Use frozen uv dev envs for local Make targets and default setup to the repository Python pin when .python-version exists.
---
 Makefile                        | 20 ++++++++++----------
 scripts/setup_compatible_env.sh |  6 ++++++
 2 files changed, 16 insertions(+), 10 deletions(-)

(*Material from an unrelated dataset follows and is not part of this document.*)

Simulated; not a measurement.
{"formula": "Cr4RuIr", "space_group": "F-43m", "property": "Mössbauer parameters", "of": {"nucleus": "193Ir"}, "method": {"name": "r²SCAN", "program": "dft", "known_error": "In our tests its isomer shifts missed 7 measured ones by 0.12 mm/s on average, of a range of 2.5, but none was in an alloy."}, "notes": ["The parameters are for atoms at rest. They are calculated with harder PAW data than usual. Velocities are for the γ ray of 73 keV.", "The isomer shift is against Ir metal, from the density at the nucleus by a straight line that is fitted to the measured shifts of 7 sites. So few sites make the known error itself unsure, and five of them are complex ions, which we calculated in salts of our own choice.", "The values leave out spin–orbit coupling.", "The remaining notes are on the crystal's structure and ground state.", "r²SCAN puts the magnetic metals Cr, Fe and Co too low in energy beside many of their compounds, so one that has been made can seem unstable, most of all where that element is among its competing phases."], "structure": {"cell": {"a": 6.622}, "sites": [["Cr", "16e", 0.6253, 0.6253, 0.6253], ["Ru", "4a", 0, 0, 0], ["Ir", "4c", 0.25, 0.25, 0.25]], "relaxed_in": "r²SCAN", "starting_structure": "a calculated one from the Alexandria database"}, "values": {"sites": {"Ir": {"isomer_shift_mm_per_s": 0.65, "quadrupole_splitting_mm_per_s": 0}}}, "ground_state": {"method": "r²SCAN", "program": "dft", "energy_above_hull_meV_per_atom": 192, "magnetic_order": "none"}, "notes_on_the_results": {"notes": ["By Löwdin's projections, Ir's d orbitals hold 7.87 electrons. These counts move charge from anions to cations, so they compare only between sites with like neighbours, and to about 0.03 electron."]}, "run_times": {"this_property": ["r²SCAN single point with electric field gradients, 2 runs (6 atoms, 800 eV cutoff): 34 s (14×14×14 k-mesh) and 69 s (5,488 k-points) on 4 vCPUs (AMD EPYC).", "r²SCAN single point (6 atoms, 11×11×11 k-mesh): 12 s on 4 vCPUs (AMD EPYC).", "Together these used 7.7 vCPU-minutes."]}}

diff --git a/Makefile b/Makefile
index fe80eb3..1dc5c92 100644
--- a/Makefile
+++ b/Makefile
@@ -31,22 +31,22 @@ setup-runtime:
 	SER_SETUP_INCLUDE_DEV=false ./scripts/setup_compatible_env.sh
 
 fmt:
-	uv run --extra dev pyupgrade --py312-plus --exit-zero-even-if-changed $$(rg --files ser tests -g '*.py')
-	uv run ruff check --fix ser tests
-	uv run isort ser tests
-	uv run black ser tests
+	uv run --frozen --extra dev pyupgrade --py312-plus --exit-zero-even-if-changed $$(rg --files ser tests -g '*.py')
+	uv run --frozen --extra dev ruff check --fix ser tests
+	uv run --frozen --extra dev isort ser tests
+	uv run --frozen --extra dev black ser tests
 
 lint:
-	uv run ruff check ser tests
-	uv run black --check ser tests
-	uv run isort --check-only ser tests
+	uv run --frozen --extra dev ruff check ser tests
+	uv run --frozen --extra dev black --check ser tests
+	uv run --frozen --extra dev isort --check-only ser tests
 
 type:
-	uv run mypy ser tests
-	uv run pyright --pythonversion 3.12 ser tests
+	uv run --frozen --extra dev mypy ser tests
+	uv run --frozen --extra dev pyright --pythonversion 3.12 ser tests
 
 test:
-	uv run pytest -q
+	uv run --frozen --extra dev pytest -q
 
 test-cov:
 	uv run --frozen --extra dev coverage erase
diff --git a/scripts/setup_compatible_env.sh b/scripts/setup_compatible_env.sh
index 7fbe8aa..e667908 100755
--- a/scripts/setup_compatible_env.sh
+++ b/scripts/setup_compatible_env.sh
@@ -75,6 +75,12 @@ done
 os_name="$(uname -s)"
 arch_name="$(uname -m)"
 default_python="3.13"
+if [[ -f .python-version ]]; then
+  pinned_python="$(head -n 1 .python-version | tr -d '[:space:]')"
+  if [[ -n "$pinned_python" ]]; then
+    default_python="$pinned_python"
+  fi
+fi
 
 python_version="${SER_SETUP_PYTHON:-$default_python}"
 include_dev="$(normalize_bool "${SER_SETUP_INCLUDE_DEV:-true}" "SER_SETUP_INCLUDE_DEV")"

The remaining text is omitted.